Woodside Petroleum has been hit with a record-breaking investor push to slash emissions and link executive pay to achieving bold new targets, as Australia's oil and gas industry emerges as the next front for shareholder pressure on climate change.
More than 50 per cent of investors backed motions on Thursday for Woodside to commit to hard targets to reduce its own greenhouse gas emissions and its vastly greater "indirect" emissions – known as Scope 3 emissions – from customers of its products such as power plants around the world.
Australian oil and gas giants Woodside and Santos have come under mounting investor pressure on climate change. |
The climate motions, prepared by ethical investment group the Australasian Centre for Corporate Responsibility (ACCR), called for Woodside to set emissions targets in line with the goals of the Paris climate agreement to limit global warming well below 2 degrees.
It also called for details of how the company's remuneration policy incentivised progress against these targets, and how Woodside's looming investments in dramatically expanding gas output in the coming years were aligned with the Paris goals.
The resolution won the backing of more than half of Woodside's investors, despite the urging of the board. The support is the highest ever in corporate Australia for a shareholder resolution calling for direct and indirect emissions targets.
"This is a breakthrough moment for investor action on climate change in Australia," the ACCR's Dan Gocher said.
"The call for companies to set target on Scope 3 emissions is now supported by more than 50 per cent of shareholders in Australia's largest oil and gas company ... a striking number in the absence of board support.
Woodside would now be in "open conflict" with the majority of its shareholders until it moved to set meaningful targets, Mr Gocher said.
Woodside, which has an ambition for "net zero" emissions for its own operations by 2050, had urged shareholders to vote down the motions, saying it was supportive of the Paris goals while its gas exports were helping to displace higher-emissions fuel sources in Asia such as coal-fired power.
"We produce an energy source, natural gas, that can displace higher emissions fuels and get the
world's energy mix shifting in the right direction," Woodside chairman Richard Goyder said. "Our industry has a big role to play."
While supporters of gas argue it's a vastly less emissions-intensive energy source than coal, critics say it remains a heavy source of emissions and believe its role in keeping global warming well below 2 degrees is limited.

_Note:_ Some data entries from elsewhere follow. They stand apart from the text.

hexagonal magnesium fluoride (MgF2) (P6_222)
functional: PBEsol
εs: 3
observed: MgF2 (P42/mnm): static permittivity 5.5

monoclinic Ti3Al4 (C2/m)
functional: PBEsol
V/N: 16 Å^3/atom

InSbSe2Te (R3m)
functional: HSE03
calculated Eg: 0.5 eV

cubic lead hafnate (Pm-3m), optimization started from an orthorhombic Pmmm cell
functional: revTPSS
formation energy: -2.6 eV per atom

monoclinic Ge8S3Se4Te (Pm), shear strain of +1.5% between the [001] and [010] directions
functional: rev-vdW-DF2
mean NN distance: 2.533 Å
distance from germanium to the closest atom in its first coordination shell: 2.437 Å
largest Ge–ligand distance in the first coordination shell: 2.811 Å

YAlSi2O7 (C2/m)
functional: HSE06
calculated minimum direct energy gap: 6.629 eV

Ti3VSi4 (Pm)
functional: r²SCAN
electronic density of states near the Fermi level (within about 0.2 eV): 0.493 states/eV per atom

orthorhombic Sr2MnO3 (Immm)
functional: SevenNet-0 (machine-learned potential)
GH: 42.58 GPa
Hill-averaged Young's modulus: 107.6 GPa
ν_VRH: 0.264
longitudinal wave velocity of the polycrystalline aggregate: 5.203 km s⁻¹
speed of sound (shear waves, polycrystal): 2.946 km s⁻¹
θD^el: 389.6 K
Computed values

With ωB97M-V//ωB97X-D3(BJ), we obtain for the HfF4⁻ + AsH3⁺ ion-pair channel of gas-phase HfF4(AsH3) under electron impact (remark: not checked against measurements) a 0 K thermochemical threshold energy of 9.64 eV.

With PBEsol on r2SCAN+rVV10 geometries, we obtain for a freestanding (111)-oriented nonpolar Pbcn HfO2 thin film with a thickness of 5 cation layers (Miller indices referred to a 4.9 × 5.7 × 5.2 Å cell, under -3% biaxial strain, clean surfaces) (remark: not checked against measurements; the film left that phase as it relaxed, and what it became depends on the search) a (E_slab − N·E_bulk)/(2A), with E_bulk at the same strain as the slab of 1.022 J m-2, a total energy referenced to the zero-strain bulk monoclinic phase (space group P21/c) of 484.1 meV per cation and a magnitude of the vacuum-level step across the film of 0.00 eV.

Calculations on e + SrCl → Sr+ + Cl- + e (ion-pair production, gas phase) with r2SCAN-D4//ωB97X-D3(BJ) (remark: not checked against measurements) yield a 0 K thermochemical threshold energy of 6.47 eV.

With rev-vdW-DF2, we obtain for H2O(ads) → OH(ads) + H(ads) on Si-terminated RhSi(011) (MnP type, axes b < a < c) a d(O–H) at the transition state for the bond being cleaved of 1.26 angstrom, an imaginary frequency of the transition state (magnitude, rigid slab) of 1182 cm-1, a q_Bader(ads) at the TS of -0.34 e and a zero-point energy contribution to the forward activation barrier of -0.16 eV.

Simulation summary

- MoTe2 [P21/m]: PBE+D3(BJ) formation energy per atom -0.26 eV per atom; vs experiment: formation enthalpy -84 kJ/mol (powder, 298.15 K, quoted from O'Hare and Hope)
- NaKCl$_2$ [R$\bar{3}$m]: PET-OMat-S (machine-learned potential) formation energy per atom -2.01 eV per atom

A second resolution on Thursday, for Woodside to review its links to fossil fuel industry groups to determine if their positions were inconsistent with goals to arrest global warming, gained a 42 per cent yes vote.

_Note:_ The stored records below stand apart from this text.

Sc₃NiAu₂Zn₃ intermetallic in P-62m
functional: r²SCAN
energy of formation: -0.60 eV per atom

Ta₄WMn intermetallic in P4/mmm
functional: r²SCAN
energy of formation: -0.06 eV per atom

potassium copper cadmium fluoride (K₂Cu₃CdF₁₂) in R-3m
functional: r²SCAN
energy of formation: -2.19 eV per atom

Ca₅AgZn₄ intermetallic in P4/mmm
functional: r²SCAN
energy of formation: -0.24 eV per atom

Ba2Pt2Al in R-3m
functional: r²SCAN+rVV10
energy of formation: -0.81 eV per atom

sodium yttrium manganese selenide (Na₃Y₂MnSe₆) in C2/m
functional: r²SCAN
energy of formation: -1.62 eV per atom

Ca3Al in Cmcm
functional: r²SCAN
energy of formation: -0.12 eV per atom

rubidium lead fluoride (Rb₂PbF₆) in P-3m1
functional: r²SCAN
energy of formation: -2.64 eV per atom

calcium manganese oxide (Ca₄Mn₄O₁₁) in P2₁
functional: r²SCAN+U
energy of formation: -2.56 eV per atom

NbSe2 in P63mc
functional: r²SCAN+rVV10
energy of formation: -1.01 eV per atom

RuCu₅Zn₆ intermetallic in Immm
functional: r²SCAN
energy of formation: -0.09 eV per atom

Mg₂Rh₉Ir intermetallic in P4/mmm
functional: r²SCAN
energy of formation: -0.14 eV per atom

La₃Ni₂Ga intermetallic in P2₁/c
functional: r²SCAN
energy of formation: -0.37 eV per atom

strontium technetium manganese phosphide (SrTcMnP₂) in I-4m2
functional: r²SCAN
energy of formation: -0.91 eV per atom

Ga2TeSeS in Cc
functional: r²SCAN+rVV10
energy of formation: -0.58 eV per atom

Ac2ZnCoO6 in R-3
functional: r²SCAN+U
energy of formation: -2.60 eV per atom

SrAuIn₂ intermetallic in P2₁/m
functional: r²SCAN
energy of formation: -0.56 eV per atom

BaLa4Cu5O12 in P4/m
functional: r²SCAN
energy of formation: -2.31 eV per atom

Tm₂Te₄O₁₁ in C2/c
functional: r²SCAN
energy of formation: -2.02 eV per atom

K2SnP2O7 in P21/c
functional: r²SCAN
energy of formation: -2.31 eV per atom

cesium platinum chloride (Cs₂PtCl₄) in P4/mmm
functional: r²SCAN+rVV10
energy of formation: -1.65 eV per atom

cesium sodium chloride (Cs₂NaCl₃) in Cmcm
functional: r²SCAN+rVV10
energy of formation: -2.23 eV per atom

Co₃Ni₅ intermetallic in P2/m
functional: r²SCAN
energy of formation: 0.00 eV per atom

K₂S₂O₆ in P321
functional: r²SCAN
energy of formation: -1.78 eV per atom
observed: formation enthalpy -418.62 kcal/mol (298 K)

La₂MgZn₄Ga₃ intermetallic in P-4m2
functional: r²SCAN
energy of formation: -0.52 eV per atom

PtIn₆Bi₂ intermetallic in P-62m
functional: r²SCAN+rVV10
energy of formation: -0.14 eV per atom

Sc₂NiGa₂ intermetallic in Amm2
functional: r²SCAN
energy of formation: -0.63 eV per atom

palladium bismuth antimonide (Pd₆BiSb) in P4/mmm
functional: r²SCAN
energy of formation: -0.28 eV per atom

cesium silver bromide (Cs₂Ag₂Br₅) in P4/mmm
functional: r²SCAN+rVV10
energy of formation: -1.14 eV per atom

Ca₂Pt₅Ga₄ intermetallic in Fmmm
functional: r²SCAN
energy of formation: -0.91 eV per atom

C₉H₁₇NO₂ in P-1
functional: r²SCAN+rVV10
energy of formation: -0.30 eV per atom

C10H8Br2CuI2N2 in C2/c
functional: r²SCAN+rVV10
energy of formation: -0.01 eV per atom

Both resolutions were not officially put to Thursday's meeting as they depended on the passing of another motion to amend the company's constitution, but results were disclosed in the "interests of transparency"
In recent months, some of the world's top oil and gas giants including BP and Royal Dutch Shell have vowed to set targets for Scope 3 emissions, meaning they will account for the carbon footprint of the energy products they ship and sell to customers around the world. To lower indirect emissions, companies will work with customers to help them decarbonise and seek to diversify into cleaner sources of energy.
BHP is Australia's only resources company to vow to set Scope 3 targets.
Emma Herd of the Investor Group on Climate Change, representing Australian and New Zealand institutional investors with $2 trillion of assets under management, said Australia's oil and gas producers were "now clearly at risk of falling behind" their European counterparts in establishing plans to diversify their businesses and set targets in line with the Paris agreement.
"The sizeable investor votes in favour of climate change resolutions at the Woodside and Santos annual general meetings are a reminder that investors are deeply concerned about the systemic threat global warming poses to sustainable returns fo their beneficiaries," Ms Herd said. "It is incumbent now on Woodside to work constructively with their investors to develop real plans to transition to a net-zero emissions company by 2050."
Mr Goyder said Woodside's response to global warming was a topic the board regularly discussed with investors.
"The fact that global emissions growth is likely to slow this year due to the severe economic downturn is not in anyway an excuse for inaction," he said. "This is still major challenge for the world."